Earlier today before the NEC voted on the contentious issue, there were protests and counter protests outside the Labour headquarters.
Some Labour-backing groups, including Jewish Voice for Labour, argued this move would restrict freedom of speech and the possibility to criticise Israel’s actions against Palestinians.
Rival protesters supporting the adoption of the new definition branded the Labour as a party “for the many, not the Jew” while wrapped in Israeli flags.
Jewish members and organisations had condemned the party for developing its own definition of anti-Semitism when it originally rejected the IHRA definition of antisemitism in July.
Shadow Brexit secretary Sir Keir Starmer said on Monday adopting the definition in full is “a necessary minimum to begin to restore trust”.
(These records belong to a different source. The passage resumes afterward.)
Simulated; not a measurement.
{"series": "surface segregation, as the crystal changes (dopant: B; its sublattice: cation sites; face: (0001)-2×2 with metal adatoms; cover: none)", "what_changes": "the crystal", "about": "These values are gathered from the members' own records, and the series may have further members that aren't given here. A pair of members is compared in the methods that have both. The methods disagree on it if two put it in opposite orders, each by more than any stated margin, and it's otherwise too close to tell if one is within that margin. Signs are counted likewise. A percentage is null where the mean size is within the margin. Agreement between methods doesn't show that they're right.", "quantities": [{"quantity": "the segregation energy from a deep layer to the lowest site in the outermost layer of the atoms that it replaces, with any cover left in place, in eV", "methods_and_checks": ["Plane-wave PAW DFT on slabs in the DFT code, with no zero-point terms. The structures were relaxed with r²SCAN+rVV10, and any other method is a single point on those. This sort of step missed our check against measurements. Against 6 measured segregation enthalpies on Si(001) and Ge(001), r²SCAN+rVV10 was off by 0.29 eV on average (53% of their mean size), and too low in 4. On the same structures the error was 0.30 eV (53%) in HSE06-D3(BJ), 0.26 eV (47%) in rev-vdW-DF2, 0.28 eV (51%) in RPBE. Of 9 differences over 0.3 eV between those cases, r²SCAN+rVV10 had the right sign in 8, and was off by 0.39 eV (72%) on average. The references are all one laboratory's, from growth that may not have reached equilibrium, and no compound was checked. RPBE has no dispersion term, so can put a state that dispersion binds, as it does a large adsorbed molecule, far too high. The methods' agreement is therefore also counted without it."], "members": [{"member": "AlN", "r²SCAN+rVV10": -1.73, "HSE06-D3(BJ)": -1.69, "rev-vdW-DF2": -1.25, "RPBE": -1.21, "ωB97M-V": -1.8}, {"member": "GaN", "r²SCAN+rVV10": 0.94, "HSE06-D3(BJ)": 0.89, "rev-vdW-DF2": 1.48, "RPBE": 1.46, "ωB97M-V": 0.95}], "agreement": {"margin": 0.03, "all methods but RPBE": {"on_each_member's_sign": {"agree": 2, "disagree": 0}, "on_each_pair's_order": {"agree": 1, "disagree": 0}}, "all methods": {"on_each_member's_sign": {"agree": 2, "disagree": 0}, "on_each_pair's_order": {"agree": 1, "disagree": 0}}, "HSE06-D3(BJ) against r²SCAN+rVV10": {"on_each_member's_sign": {"agree": 2, "disagree": 0}, "on_each_pair's_order": {"agree": 1, "disagree": 0}, "mean_difference": -0.005, "mean_absolute_difference_as_percent_of_the_mean_size": 3.4, "mean_absolute_difference_in_changes_between_members_as_percent_of_their_mean_size": 3.4}, "rev-vdW-DF2 against r²SCAN+rVV10": {"on_each_member's_sign": {"agree": 2, "disagree": 0}, "on_each_pair's_order": {"agree": 1, "disagree": 0}, "mean_difference": 0.51, "mean_absolute_difference_as_percent_of_the_mean_size": 38.2, "mean_absolute_difference_in_changes_between_members_as_percent_of_their_mean_size": 2.2}, "ωB97M-V against r²SCAN+rVV10": {"on_each_member's_sign": {"agree": 2, "disagree": 0}, "on_each_pair's_order": {"agree": 1, "disagree": 0}, "mean_difference": -0.03, "mean_absolute_difference_as_percent_of_the_mean_size": 3.0, "mean_absolute_difference_in_changes_between_members_as_percent_of_their_mean_size": 3.0}, "RPBE against r²SCAN+rVV10": {"on_each_member's_sign": {"agree": 2, "disagree": 0}, "on_each_pair's_order": {"agree": 1, "disagree": 0}, "mean_difference": 0.52, "mean_absolute_difference_as_percent_of_the_mean_size": 39.0, "mean_absolute_difference_in_changes_between_members_as_percent_of_their_mean_size": 0.0}}}, {"quantity": "the segregation energy from a deep layer to the lowest site in the second outermost layer of the atoms that it replaces, with any cover left in place, in eV", "methods_and_checks": ["Plane-wave PAW DFT on slabs in the DFT code, with no zero-point terms. The structures were relaxed with r²SCAN+rVV10, and any other method is a single point on those. This sort of step missed our check against measurements. Against 6 measured segregation enthalpies on Si(001) and Ge(001), r²SCAN+rVV10 was off by 0.29 eV on average (53% of their mean size), and too low in 4. On the same structures the error was 0.30 eV (53%) in HSE06-D3(BJ), 0.26 eV (47%) in rev-vdW-DF2, 0.28 eV (51%) in RPBE. Of 9 differences over 0.3 eV between those cases, r²SCAN+rVV10 had the right sign in 8, and was off by 0.39 eV (72%) on average. The references are all one laboratory's, from growth that may not have reached equilibrium, and no compound was checked. RPBE has no dispersion term, so can put a state that dispersion binds, as it does a large adsorbed molecule, far too high. The methods' agreement is therefore also counted without it."], "members": [{"member": "AlN", "r²SCAN+rVV10": -0.84, "HSE06-D3(BJ)": -0.83, "rev-vdW-DF2": -0.86, "RPBE": -0.96, "ωB97M-V": -0.84}, {"member": "GaN", "r²SCAN+rVV10": -0.8, "HSE06-D3(BJ)": -0.8, "rev-vdW-DF2": -0.83, "RPBE": -0.94}], "agreement": {"margin": 0.03, "all methods but RPBE": {"on_each_member's_sign": {"agree": 2, "disagree": 0}, "on_each_pair's_order": {"agree": 0, "disagree": 0, "too_close_to_tell": 1}}, "all methods": {"on_each_member's_sign": {"agree": 2, "disagree": 0}, "on_each_pair's_order": {"agree": 0, "disagree": 0, "too_close_to_tell": 1}}, "HSE06-D3(BJ) against r²SCAN+rVV10": {"on_each_member's_sign": {"agree": 2, "disagree": 0}, "on_each_pair's_order": {"agree": 0, "disagree": 0, "too_close_to_tell": 1}, "mean_difference": 0.005, "mean_absolute_difference_as_percent_of_the_mean_size": 0.6, "mean_absolute_difference_in_changes_between_members_as_percent_of_their_mean_size": 25.0}, "rev-vdW-DF2 against r²SCAN+rVV10": {"on_each_member's_sign": {"agree": 2, "disagree": 0}, "on_each_pair's_order": {"agree": 0, "disagree": 0, "too_close_to_tell": 1}, "mean_difference": -0.025, "mean_absolute_difference_as_percent_of_the_mean_size": 3.0, "mean_absolute_difference_in_changes_between_members_as_percent_of_their_mean_size": 25.0}, "RPBE against r²SCAN+rVV10": {"on_each_member's_sign": {"agree": 2, "disagree": 0}, "on_each_pair's_order": {"agree": 0, "disagree": 0, "too_close_to_tell": 1}, "mean_difference": -0.13, "mean_absolute_difference_as_percent_of_the_mean_size": 15.9, "mean_absolute_difference_in_changes_between_members_as_percent_of_their_mean_size": 50.0}}}]}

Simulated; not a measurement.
{"formula": "Rb2K2RhO4", "space_group": "C2/m", "property": "effective masses", "method": {"name": "r²SCAN without spin–orbit coupling or phonons, as the bare bands' conductivity masses, averaged over each edge's carriers at 300 K", "program": "The DFT code and BoltzTraP2 26.3.1"}, "notes": ["A carrier's mass is the harmonic mean over directions.", "The distance to the next band is the least at one k-point, among the states within 0.1 eV of the edge.", "The masses are averaged over magnetic domains.", "The moments are held in their order, which a real crystal may have lost at 300 K. Another order, even of nearly the same energy, can halve or double a heavy mass.", "Values are capped at 50 mₑ. A heavier mass is only rough, and the interpolation's noise can make it far too light.", "The remaining notes are on the crystal's structure and ground state.", "r²SCAN can choose the wrong magnetic order, or give one to a crystal that really has none."], "caution": "Some of these results are doubtful; see the notes after them.", "values": {"electron_mass_mₑ": 13, "electron_masses_by_direction_mₑ": {"at 4° from the normal to the ab plane": 5.7, "at 4° from a": 31, "along b": "over 50"}, "electron_density_of_states_mass_mₑ": 11, "effective_density_of_conduction_states_at_300_K_per_cm3": 9.8e+20, "distance_to_the_next_conduction_band_of_its_spin_eV": 0.01, "hole_mass_mₑ": 31, "hole_masses_by_direction_mₑ": {"at 6° from the normal to the bc plane": 20, "along b": 30, "at 6° from c": "over 50"}, "hole_density_of_states_mass_mₑ": 13, "effective_density_of_valence_states_at_300_K_per_cm3": 1.2e+21, "distance_to_the_next_valence_band_of_its_spin_eV": 0.18}, "structure": {"cell": {"a": 9.072, "b": 6.382, "c": 6.383, "beta": 103.23}, "sites": [["Rb", "4i", 0.1898, 0, 0.5879], ["K", "4i", 0.3726, 0, 0.1241], ["Rh", "2a", 0, 0, 0], ["O", "8j", 0.1008, 0.2114, 0.1928]], "relaxed_in": "r²SCAN", "starting_structure": "a calculated one, made by putting other elements into a structure from the Materials Project or the Crystallography Open Database and relaxing it with the learned potential PET-OMat"}, "ground_state": {"method": "r²SCAN", "program": "dft", "energy_above_hull_meV_per_atom": 0, "magnetic_order": "antiferromagnetic"}, "notes_on_the_results": {"notes": ["Electrons: 5.69 mₑ at 4° from the normal to the ab plane, 31.1 at 4° from a and 51 along b, with a harmonic mean of 13.2. Their density-of-states mass, with all bands and valleys, is 11.5 mₑ. At the edge's own wavevector, the next band of its spin lies 0.15 eV higher. Among the states within 0.1 eV of the edge, that vertical distance falls to about 0.01 eV.", "Holes: 19.9 mₑ at 6° from the normal to the bc plane, 29.8 along b and 69 at 6° from c, with a harmonic mean of 30.5. Their density-of-states mass, with all bands and valleys, is 13.1 mₑ. At the edge's own wavevector, the next band of its spin lies 0.27 eV lower. Among the states within 0.1 eV of the edge, that vertical distance falls to about 0.18 eV.", "The gap of these bands, 1.21 eV, is well under HSE06's, 2.57, so their edges may be other states than the real ones, or have other shapes.", "The magnetic cell is twice as large as the crystal's primitive cell. That folds the bands, so the next band can be the same one, brought from another wavevector.", "The remaining notes are on the crystal's structure and ground state.", "Without a U, the gap in r²SCAN of a compound with moments on an open d shell can be several times too narrow.", "The ground state leaves out spin–orbit coupling, which is strong on Rh, and can change or remove the moments, and with them the order and any gap."], "on_the_method": {"known_error": "We have no test on magnets or on bands as narrow as its electrons' and holes', whose masses depend strongly on the functional, and whose real carriers often hop as small polarons."}}, "run_times": {"this_property": ["r²SCAN single point with band energies, 5 runs (18 atoms, 120 k-points, spin-polarised): from 14 s (bands at 1 k-point) to 63 s (bands at 320 k-points) on 16 vCPUs (AMD EPYC), summing to 3.3 min.", "BoltzTraP2, band interpolation and Boltzmann transport (18 atoms, 14 bands, 345 irreducible k-points): 6 s on 4 vCPUs (Intel Xeon).", "Together these used 53 vCPU-minutes."]}}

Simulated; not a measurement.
{"formula": "Er2ZrS5", "space_group": "Pnma", "property": "orbital make-up of the electronic states", "method": {"name": "r²SCAN, with Löwdin's projections of the states", "program": "our DFT code", "known_error": "In our tests on 61 crystals, our DFT code and VASP agreed within 0.05 eV on a centre and 1 point on a share nine times in ten, but another choice of orbitals often changes a share by 10 to 60% of itself, and typically moves a centre by 0.1 eV, or by 0.3 for an early metal's d and 0.7 for a metal's p."}, "notes": ["Our DFT code projects the states on free atoms' orbitals, made orthogonal by Löwdin's method, and our own script averages over energy, so counts and shares are approximate.", "A shell's centre is the mean energy of the middle 80% of its filled states, over all its element's atoms, and its marks are the means around their 10% and 90% points. Its count includes its share of the bonds, so a formally empty shell has one too.", "Energies are from the valence-band top, and states are counted down to −17 eV. A shell may have gaps between its marks, so its centre is a mean and needn't be a level. Weight in a distant band can pull a mark far out, and the centre too.", "The shares of the highest filled and the lowest empty state are means over any states that are degenerate with them. Those within 0.3 eV can differ, since a flatter band nearby can outweigh that state.", "The rest of the states lies in shells that aren't named, such as most elements' outer s, or in no orbital, as between the atoms. Most metals' empty p shells aren't projected on, so their neighbours' counts and shares take in part of that weight.", "The d shell of Er is wide enough to take in part of the neighbours' states, so its weight in the filled states can be too high.", "The remaining notes are on the crystal's structure and ground state.", "Er is calculated as trivalent, with its 4f electrons held in the core, so their moment and levels are left out. Its PAW file is pslibrary's, regenerated with an added f projector that was set by agreement with VASP.", "The gap in r²SCAN is typically 20 to 30% too narrow, by our tests."], "values": {"filled_shells": {"Er 5d": {"electrons_per_atom": 1.8, "centre_eV": null, "lower_mark_eV": null, "upper_mark_eV": -1.2}, "Zr 4d": {"electrons_per_atom": 2.6, "centre_eV": null, "lower_mark_eV": null, "upper_mark_eV": -1.1}, "S 3p": {"electrons_per_atom": 4.7, "centre_eV": -2.58, "lower_mark_eV": -4.6, "upper_mark_eV": -0.8}}, "shares_within_0.3_eV_of_the_valence_band_top_percent": {"S 3p": 90, "Zr 4d": 4, "Er 5d": 3, "the rest": 3}, "shares_within_0.3_eV_of_the_conduction_band_bottom_percent": {"Er 5d": 46, "Zr 4d": 31, "S 3p": 11, "the rest": 11}, "shares_of_the_highest_filled_state_percent": {"S 3p": 95, "Er 5d": 2, "Zr 4d": 1, "the rest": 2}, "shares_of_the_lowest_empty_state_percent": {"Er 5d": 64, "Zr 4d": 15, "S 3p": 11, "the rest": 11}}, "structure": {"cell": {"a": 11.552, "b": 7.673, "c": 7.215}, "sites": [["Er", "8d", 0.1797, 0.003, 0.0178], ["Zr", "4c", 0.4946, 0.25, 0.0783], ["S", "4c", 0.2088, 0.25, 0.3058], ["S", "4c", 0.3186, 0.25, 0.828], ["S", "4c", 0.4976, 0.25, 0.4508], ["S", "8d", 0.0971, 0.037, 0.6594]], "relaxed_in": "r²SCAN", "starting_structure": "a calculated one from the Materials Project"}, "ground_state": {"method": "r²SCAN", "program": "our DFT code", "energy_above_hull_meV_per_atom": 11, "magnetic_order_without_4f_moments": "none"}, "notes_on_the_results": {"notes": ["Part of Er 5d lies far down, among the s bands, which pull its lower mark down to −12.2 eV, and can pull its centre too, which comes out at −4.09 eV, so neither is given as a value.", "Part of Zr 4d lies far down, among the s bands, which pull its lower mark down to −10.1 eV, and can pull its centre too, which comes out at −3.41 eV, so neither is given as a value."]}, "run_times": {"this_property": ["Our DFT code, r²SCAN single point with density of states (32 atoms, 48 k-points, 320-point k-mesh for the density of states): 1.7 min on 16 vCPUs (AMD EPYC)."]}}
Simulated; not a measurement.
{"material": "amorphous Zn₄₆In₂₆Si₁₅Mg₁₃ oxide", "nominal_atomic_percent": {"In": 11.4, "Mg": 5.7, "O": 56.14, "Si": 6.58, "Zn": 20.18}, "how_its_cells_were_made": "The learned potential PET-MAD-S 1.6 cooled 6 melts of about 102 atoms (starting temperature 3000 to 3300 K) at 65 to 72 K/ps, with its pressure corrected to DFT's, to 45% of their starting temperature, and then to 300 K in a few ps. VASP, in r²SCAN+rVV10 without spin, then relaxed each glass's atoms and volume at 0 K. Springs kept the hot anions from pairing. So fast a quench leaves more disorder than a real glass has, and the composition may really crystallise or unmix.", "cell": "Number 5 of 6. One cell's values scatter about the glass's.", "atoms_in_the_cell": {"In": 12, "Mg": 6, "O": 59, "Si": 7, "Zn": 21}, "structure": {"method": "A learned potential's quench, last relaxed in r²SCAN+rVV10 by our DFT code.", "cubic_cell_side_angstrom": 10.929, "positions_angstrom": {"In": [[10.8, 5.24, 10.49], [10.11, 2.91, 7.84], [4.22, 2.65, 3.8], [6.32, 8.02, 10.78], [4.64, 6.71, 8.23], [8.31, 10.91, 8.56], [1.68, 2.5, 9.88], [7.41, 10.66, 1.08], [4.59, 5.62, 2.01], [2.51, 1.13, 7.01], [9.89, 9.72, 2.8], [4.84, 2.69, 8.94]], "Mg": [[1.45, 9.4, 4.46], [1.32, 3.0, 1.91], [2.22, 4.61, 7.53], [6.76, 2.76, 1.07], [9.55, 4.1, 3.43], [7.65, 3.13, 6.53]], "O": [[2.76, 8.92, 2.77], [5.16, 4.31, 4.66], [3.35, 10.73, 1.17], [8.19, 3.95, 4.88], [3.05, 2.07, 2.19], [8.7, 1.47, 6.87], [8.72, 7.76, 3.07], [5.11, 6.97, 3.53], [9.49, 1.54, 9.4], [0.34, 7.85, 3.0], [0.28, 2.08, 6.09], [8.31, 0.06, 3.09], [6.09, 9.22, 4.5], [10.41, 9.76, 5.16], [1.37, 9.45, 0.35], [2.18, 7.64, 5.31], [8.35, 1.56, 0.81], [1.91, 8.85, 8.48], [6.93, 10.03, 9.99], [9.36, 3.79, 10.75], [3.18, 6.83, 0.79], [0.39, 3.22, 3.63], [9.24, 9.52, 0.82], [6.85, 10.29, 7.19], [2.61, 2.47, 5.11], [2.48, 10.46, 5.77], [6.37, 6.13, 0.87], [0.19, 1.96, 0.54], [8.98, 6.46, 10.27], [10.13, 5.68, 1.92], [5.59, 1.12, 1.39], [5.28, 3.68, 2.17], [1.18, 0.9, 8.64], [6.41, 5.82, 6.42], [6.17, 9.0, 1.71], [1.14, 4.52, 5.91], [4.51, 0.68, 7.97], [8.33, 7.53, 6.69], [6.5, 3.13, 10.07], [5.62, 1.37, 4.69], [8.01, 3.97, 2.17], [4.8, 8.4, 7.06], [3.63, 1.96, 10.59], [5.75, 3.3, 7.02], [2.92, 2.9, 8.08], [9.87, 9.48, 8.66], [0.53, 7.22, 10.02], [0.6, 4.07, 8.79], [0.16, 7.12, 7.32], [4.45, 4.91, 9.43], [6.57, 6.72, 9.12], [8.75, 4.5, 7.53], [2.79, 5.42, 3.21], [0.9, 10.63, 2.76], [10.05, 5.96, 4.49], [3.88, 5.37, 6.58], [4.54, 8.45, 9.74], [1.63, 4.26, 0.36], [2.41, 6.3, 8.57]], "Si": [[2.01, 10.02, 1.74], [10.02, 6.8, 3.09], [1.19, 7.38, 8.53], [5.32, 4.67, 6.22], [4.0, 1.29, 1.09], [9.58, 2.19, 10.92], [1.11, 3.12, 5.09]], "Zn": [[6.87, 7.81, 3.26], [5.62, 0.67, 6.42], [8.4, 5.71, 5.82], [6.31, 5.0, 10.1], [2.94, 5.38, 10.46], [9.97, 0.57, 5.73], [8.29, 5.38, 0.91], [0.66, 10.2, 9.4], [6.63, 8.45, 6.27], [0.74, 6.38, 5.56], [2.86, 8.45, 10.57], [2.0, 6.98, 2.4], [9.89, 8.65, 6.77], [3.0, 8.88, 6.68], [9.73, 8.28, 10.41], [6.77, 0.02, 4.07], [3.59, 6.35, 4.76], [8.31, 6.25, 8.38], [6.77, 4.11, 3.58], [5.29, 9.88, 8.58], [4.64, 8.91, 3.12]]}}, "density": {"method": "The volume that VASP's r²SCAN+rVV10 gave after the learned potential's quench.", "known_error": "It was 4% from the measured density (root mean square) in 45 oxide glasses and dense films.", "g_per_cm3": 5.13}, "thermal_conductivity": {"method": "Calculated by the harmonic theory of Allen and Feldman, in r²SCAN+rVV10 without spin, by our plane-wave PAW DFT code. That relaxed the cell's atoms again at its volume, to 0.003 eV/Å, and found its force constants by perturbation theory, at 500 eV and Γ. They were interpolated to 4×4×4 wavevectors, with the long-ranged forces of the Born charges. A mode's diffusivity sums its couplings to the others by the heat flux, and we gave that sum's delta function a Gaussian's standard deviation of 1 meV, which is four spacings of the lower half of the modes. The modes have Bose–Einstein statistics, and the structure is frozen at every temperature. Anharmonicity, the long free paths of sound waves, any electrons' heat and a film's interfaces are left out.", "known_error": "It usually reads low, and it failed its check on films. For about 55 bulk oxide glasses at room temperature, it gave a median 0.8 of the measured value, and 0.65 to 1.1 for eight in ten. About a quarter of those were measured as diffusivities, which we multiplied by our own heat capacities. For 19 oxide and nitride films the median was 0.8 too, but that range was 0.5 to 1.6, and it predicted the changes between one laboratory's films no better than assuming none. In–Zn and In–Ga–Zn oxides read 0.45 to 0.75, and no oxide of Hf or Zr could be checked. Other temperatures are nearly unchecked, and the cold values can be much lower still, as Si₃N₄'s was at 100 K.", "at_300_k_w_per_m_k": 0.739, "along_x_y_and_z_at_300_k_w_per_m_k": [0.787, 0.687, 0.744], "by_temperature_w_per_m_k": {"100 K": 0.419, "150 K": 0.55, "200 K": 0.639, "250 K": 0.698, "300 K": 0.739, "400 K": 0.789, "500 K": 0.817, "600 K": 0.833}}, "dielectric_response": {"method": "Perturbation theory in r²SCAN+rVV10 by our DFT code, on a shifted 2×2×2 mesh, with the ions' part from the harmonic modes at Γ. One soft mode can dominate that part in a cell.", "known_error": "These weren't themselves checked against measurements. In 356 oxide cells both constants were a median 2% above those of a method in VASP, whose static constant erred by about 25% against measured oxides. That one was 1.6 to 1.8 times too high for five of nine films with much La or Zr, and only 0.4 to 0.6 of the four highest measured constants, those of Nb₂O₅, SrTa₂O₆, LaLuO₃ and a bismuth borate.", "electronic_dielectric_constant": 3.71, "static_dielectric_constant": 11.6, "mean_born_charges_e": {"In": 3.16, "Mg": 2.07, "O": -1.96, "Si": 3.18, "Zn": 2.05}}, "run_times": ["r²SCAN+rVV10 relaxation, perturbation theory with a field and Allen–Feldman sums in our DFT code (105 atoms): 776 s on 16 vCPUs (AMD EPYC)."]}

Former prime minister Gordon Brown has also supported the move.
Mr Corbyn himself has been under intense scrutiny for his past actions, comments and associations, which led many to accuse him of anti-Semitic behaviours.
The Labour leader had apologised in August for appearing at a 2010 event at which a Holocaust survivor compared Israel to Nazism.
Last week he was condemned by former chief rabbi Lord Sacks for comments he made criticising British Zionists for not understanding “English irony”.